Which pump configuration will yield the lowest expected operating cost?  Use a simulation sample size of 1000.

Q2.  (35 points)  You own a retail store that sells a product for $129 per unit.  Every time you order the product from your supplier, it costs you a $79 flat fee, plus $87 per unit.  Each day, there is 12% chance of a traffic jam.  On days with no traffic jam, demand has a Poisson distribution with a mean of 20.8.  On days with a traffic jam, demand is lower, having a Poisson distribution with a mean of 12.1.  On days when you have less inventory than customers, you only sell as many units as you have in stock, and the additional customers purchase the item from another store.  Otherwise, any inventory left at the end of the day is carried over to the next day.

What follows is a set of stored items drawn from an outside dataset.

formula; symmetry; theory; bulk modulus [GPa]
Ac4MgCu4Bi2O7; P31m; ML-r2SCAN; 86
CuIrAg2; P63/mmc; ML-r2SCAN; 163
SrHf3Cu4SiPd18; I4_1md; ML-r2SCAN; 161
Sr2BiSb; R-3m; ML-r2SCAN+rVV10; 32.4
MnPd2; Fddd; ML-r2SCAN+rVV10; 163
AgBi2GaS5; C222; ML-r2SCAN; 41.5
Rb7Zn2I11; C2; ML-r2SCAN+U+rVV10; 10.7
SNb4V2SiO20; P2; ML-r2SCAN; 79
YAl(AsO4)2; I-4m2; ML-r2SCAN+U; 156
Rb7CaSi8O7N9; P1; ML-r2SCAN+rVV10; 75
Ca2Ag4Zn5; Fmmm; ML-r2SCAN; 67
La2Ir3PtSn4; P-4m2; ML-PBEsol; 135
Zn6Cd2Te7Se; P-1; ML-r2SCAN+rVV10; 49.3
La3AuIn2; P-3m1; ML-r2SCAN; 56
NiGa2Cl8; C2/c; ML-r2SCAN+U+rVV10; 14.0
Ge6ZnAl; Fm-3m; ML-r2SCAN; 69
MoNi4Sn3; I4/mmm; ML-r2SCAN; 154
YCuSb2; P4/nmm; ML-r2SCAN; 74
LaKBiSb; P2_1/m; ML-r2SCAN+rVV10; 31.9
HfMgIn3Re; Pm; ML-r2SCAN; 91
Si3Sn14Ge7; R-3; ML-r2SCAN+rVV10; 50.6
Hf3GeO8; Pmm2; ML-r2SCAN; 218
CaTh3P4; Pm-3m; ML-PBEsol; 101
Li2Y6SiGe3O16F4; P-3; ML-r2SCAN+rVV10; 128
Co3AgGeO7; P6_3/mmc; ML-r2SCAN+U; 173
Sr3Mn4Ge3Pt3N6; P-6m2; ML-r2SCAN; 110
ScBe2; P6/mmm; ML-r2SCAN; 89
Zn12TeRh2O14; C2/m; ML-r2SCAN; 157
ScZn2Co10Ni8; R-3m; ML-r2SCAN; 186
Rb3LuV2O8; P4_2/mmc; ML-r2SCAN; 57
Ca5VP4; P-1; ML-r2SCAN+rVV10; 49.5
Ho2MgCo7B2; R3m; ML-r2SCAN; 147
compound, symmetry, method, resistivity ρ at 300 K [micro-ohm cm]
Be3Dy3MnZn2, Cmm2, ML-DFT (PBEsol), 98
AlCo4Ga3, R-3m, ML-DFT (PBEsol), 6.9
Ge6MoZr2, R32, ML-r2SCAN meta-GGA, 33.0
CuZnSb, F-43m, ML-r2SCAN meta-GGA, 14.9
Ga3GdSn2, P6/mmm, ML-r2SCAN meta-GGA, 27.3
Fe2NSr2, P-3m1, ML-r2SCAN meta-GGA, 26.9
Ca2Co2NP2, C2/m, ML-r2SCAN meta-GGA, 50
Pd2Se6V, C2/m, ML-DFT (PBEsol), 119
Mg2ZrFe3Co2, C2, ML-DFT (PBEsol), 37.7
Nb5Rh6Au, Immm, ML-r2SCAN meta-GGA, 67
Hg5Sn4Ti5, C2/m, ML-DFT (PBEsol), 115
Bi4Co3Sb3Y16, C2/m, ML-r2SCAN meta-GGA, 179
P4ScTi3, I-42m, ML-r2SCAN meta-GGA, 49
Nb3P2V6Zr3, P4/mmm, ML-DFT (PBEsol), 88
AuDyZn, R3, ML-r2SCAN meta-GGA, 54
Mg17Pd12Pt8Sn6Y6, Im-3m, ML-r2SCAN meta-GGA, 29.9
Estimates, from a fitted model

Columns: ML-estimated lattice constant a [ångströms]; ML-estimated characteristic Debye temperature [K]; ML-estimated enthalpy of formation [eV per atom]; ML-estimated thermal conductivity [W/(cm K)]; ML-estimated atomic volume [Å³]
Zr2Sc0.61Bi0.39C (P63/mmc) | 3.516, 381, -0.84, 0.168, 18.3
K₈IrO₆ (R3̄) | 9.06, 267, -1.40, 0.0175, 19.8
LaO₀.₆F₀.₄BiSe₂ (P4/nmm) | 4.121, 201, -1.88, 0.0114, 25
NaPrS₂ (R3̄m) | 4.135, 293, -2.06, 0.0256, 24
WFeP (P6̄2m) | 6.32, 461, -0.42, 0.093, 12.2
EuMnAsH (P4/nmm) | 4.055, 264, -0.82, 0.0413, 18.6
CeW6S8 (R-3) | 9.90, 274, -0.89, 0.0291, 18.5
Mo₃.₁₃Rh₀.₈₇ (Pm3̄n) | 4.894, 383, -0.03, 0.147, 15.2
Cr₃AuN (Pm3̄m) | 3.902, 414, -0.27, 0.104, 12.3
Sr₃Na₆Sb₄S₁₆ (R3m) | 9.25, 221, -1.08, 0.0086, 26
Li₂TiSeO₆ (R3̄) | 5.070, 589, -2.07, 0.0307, 10.2
PbBiSbSc₄ (R3̄m) | 7.82, 238, -0.82, 0.0215, 24
Cs₂RuI₆ (Fm3̄m) | 11.20, 95.4, -0.88, 0.0051, 41
V₃Mg₀.₅Co₀.₅ (Pm3̄n) | 6.137, 431, -0.04, 0.131, 14.1
TcAg₀.₂H₀.₈O₄ (I4₁/a) | 7.00, 254, -1.26, 0.0173, 13.1
CeBr₂ (P6₃/mmc) | 4.211, 152, -2.07, 0.0156, 33
Rb2CdBr4 (I4/mmm) | 5.508, 133, -1.67, 0.0070, 36
W₄Zn₂N (Fd3̄m) | 9.71, 321, -0.08, 0.125, 13.4
Mg6Cu16Si7-type Ta₆Ni₁₆Ge₇ | 8.83, 290, -0.40, 0.0464, 12.9
Zn1.2Fe1.8O4 (Fd-3m) | 8.28, 539, -1.76, 0.071, 10.6
Ba₃ScRhO₆ (R3̄c) | 9.98, 364, -2.84, 0.0152, 15.3
SnBi3.4In0.6Te7 (P-3m1) | 4.381, 152, -0.26, 0.0060, 33
Ti₅Se₄ (I4/m) | 9.97, 334, -1.16, 0.0236, 18.2
Sr₂MnCu₂S₂O₂ (I4/mmm) | 3.980, 284, -1.80, 0.0205, 15.9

You make inventory replenishment decisions each morning when you open the store:  if the amount S you have in stock when you open the store is at or below R units, you place an order for L - S units (enough to bring the current stock level up to L).  If you place an order, it is delivered the following morning, shortly before you open the store (and is counted as part of the opening inventory for the next day).  You calculate your holding costs to be $3 per unit of ending inventory per day.

Evaluate all possible combinations of R = 30, 40, 50, or 60 and L = 50, 60, 70, or 80.  Simulate a time period of 100 days, with a beginning inventory of 31 units.  For all inventory left in stock or on order at the end of day 100, apply a "salvage" credit of $110 per unit.  With and without this adjustment, which policy gives the highest adjusted profit?  For the policy maximizing expected profit with the adjustment, estimate the probability that the adjusted profit for the 100 days will be at least $75,000.  Use a sample size of at least 250 (or up to 1000 if you have a fast enough computer)

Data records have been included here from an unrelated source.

A fitted model's guesses

Formula & Functional & Remark & Young's modulus [GPa] \\
\hline
a-Al$_{0.8}$Si$_{0.2}$O$_{1.164}$N$_{0.291}$ & ML-r²SCAN+rVV10 & a learned potential made the glass & 163 \\
a-Si$_{68}$Co$_{15}$B$_{10}$P$_{7}$ & ML-r²SCAN & a learned potential made the glass; the modulus is about 15% above a fully relaxed glass's & 113 \\
amorphous 89.5HfO$_{2}$-10.5Ta$_{2}$O$_{5}$ (mol%) & ML-r²SCAN+rVV10 & a learned potential made the glass & 142 \\
amorphous Sn46Zn35Ag19 oxide & ML-r²SCAN+rVV10 & a learned potential made the glass & 103 \\
a-Si$_{0.76}$La$_{0.24}$O$_{1.209}$N$_{0.447}$ & ML-r²SCAN+rVV10 & a learned potential made the glass & 98 \\
Ta$_{62}$B$_{38}$ metallic glass & ML-r²SCAN & a learned potential made the glass; the modulus is about 15% above a fully relaxed glass's & 257 \\
a-Si$_{15}$Se$_{85}$ & ML-r²SCAN+rVV10 & a learned potential made the glass & 11.3 \\
a-As$_{24}$Ge$_{41}$Te$_{35}$ & ML-r²SCAN+rVV10 & a learned potential made the glass & 32.3 \\
a-Si$_{42}$N$_{40}$Ca$_{18}$ (ρ = 2.972 g/cm³) & ML-r²SCAN+rVV10 & a learned potential made the glass & 171 \\
amorphous Zr49Al27Ti24 oxide & ML-r²SCAN+rVV10 & a learned potential made the glass & 140 \\
amorphous Ni87Zn13 & ML-r²SCAN & a learned potential made the glass; the modulus is about 15% above a fully relaxed glass's & 122 \\
amorphous S52Zn22Zr17Sn9 oxide & ML-r²SCAN+rVV10 & a learned potential made the glass & 59 \\
a-Zr$_{0.91}$Al$_{0.09}$O$_{0.163}$N$_{1.195}$ & ML-r²SCAN+rVV10 & a learned potential made the glass & 160 \\
amorphous 73SiO$_{2}$-19GeO$_{2}$-8ZrO$_{2}$ (mol%) & ML-r²SCAN+rVV10 & a learned potential made the glass & 62 \\
a-Ge$_{11}$In$_{10}$Se$_{79}$ & ML-r²SCAN+rVV10 & a learned potential made the glass & 16.8 \\
amorphous 45.6ZrO$_{2}$-14.6Nb$_{2}$O$_{5}$-27.8TiO$_{2}$-12La$_{2}$O$_{3}$ (mol%) & ML-r²SCAN+rVV10 & a learned potential made the glass & 107 \\
a-Sn$_{15}$Se$_{49}$S$_{36}$ & ML-r²SCAN+rVV10 & a learned potential made the glass & 13.5 \\
a-Ge$_{3}$As$_{74}$Te$_{23}$ & ML-r²SCAN+rVV10 & a learned potential made the glass & 24.6 \\
amorphous 64.8La$_{2}$O$_{3}$-25.7B$_{2}$O$_{3}$-9.5BaO (mol%) & ML-r²SCAN+rVV10 & a learned potential made the glass & 71 \\
amorphous As11Ag15Se74 & ML-r²SCAN+rVV10 & a learned potential made the glass & 20.9 \\
amorphous B71Si19Al5Ca5 oxide & ML-r²SCAN+rVV10 & a learned potential made the glass & 36.8 \\
amorphous 65.8SiO$_{2}$-18.8B$_{2}$O$_{3}$-8.7Y$_{2}$O$_{3}$-6.7Ta$_{2}$O$_{5}$ (mol%) & ML-r²SCAN+rVV10 & a learned potential made the glass & 59 \\
a-AlO$_{0.629}$N$_{0.581}$ & ML-r²SCAN+rVV10 & a learned potential made the glass & 200 \\
amorphous Zr73Lu27 oxynitride with 50% N & ML-r²SCAN+rVV10 & a learned potential made the glass & 139 \\
a-Y$_{29}$Al$_{40}$Se$_{31}$ & ML-r²SCAN+rVV10 & a learned potential made the glass & 69 \\
amorphous 53TeO$_{2}$-37SnO$_{2}$-10TiO$_{2}$ (mol%) & ML-r²SCAN+rVV10 & a learned potential made the glass & 66 \\
amorphous Fe73B16Zr11 & ML-r²SCAN & a learned potential made the glass; the modulus is about 15% above a fully relaxed glass's & 146 \\
amorphous 86ZnO-14SnO$_{2}$ (mol%) & ML-r²SCAN+rVV10 & a learned potential made the glass & 99 \\
amorphous Zr67Y23Co10 oxide & ML-r²SCAN+rVV10 & a learned potential made the glass & 131 \\
amorphous 44.9Al$_{2}$O$_{3}$-46.4TiO$_{2}$-8.7ZrO$_{2}$ (mol%) & ML-r²SCAN+rVV10 & a learned potential made the glass & 148 \\
amorphous B62H29N9 at 2.498 g/cm³ & ML-r²SCAN+rVV10 & a learned potential made the glass & 389 \\
amorphous Zr62La32Al6 & ML-r²SCAN & a learned potential made the glass; the modulus is about 15% above a fully relaxed glass's & 44.7 \\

Q3.  (35 points)  You have just taken over management of the local "Roto-Blaster" franchise, which performs emergency drain cleaning.  Based on data from the previous management, the number of requests for service you receive each day appears to have Poisson distribution with an average value of 8.5.  You receive $179 for each service call you answer. 

You can arrange long-term contracts to lease two kinds of equipment, regular blasters and super blasters.  A regular blaster costs $275/day to lease and can serve up to 3 calls per day.  A super blaster cost $415/day to lease and can serve up to 5 calls per day.  You are considering all 9 possible combinations of leasing either 0, 1, or 2 regular blasters and 0, 1, or 2 super blasters (the 0/0 option means essentially shutting down the business). 

Depending on how many of each kind of blaster you lease, you may not have enough capacity to service all the customers who might call on a given day.  Historical records suggest that each customer who wants service, but is not served by the end of the day, has an independent 43% chance of "giving up" and finding another firm to resolve their problem.  The rest remain with you and try to obtain service the next day.

Using a sample size of at least 500 (or up to 1000, if you have a sufficiently fast computer), simulate a 100-day period.

Which blaster configuration should you lease to obtain the highest average profit?  With this arrangement, what is the average number of customers giving up per day?  If you limit your choice of policies to those with an average of at most 0.5 customers giving up per day, which blaster configuration gives you the best profit?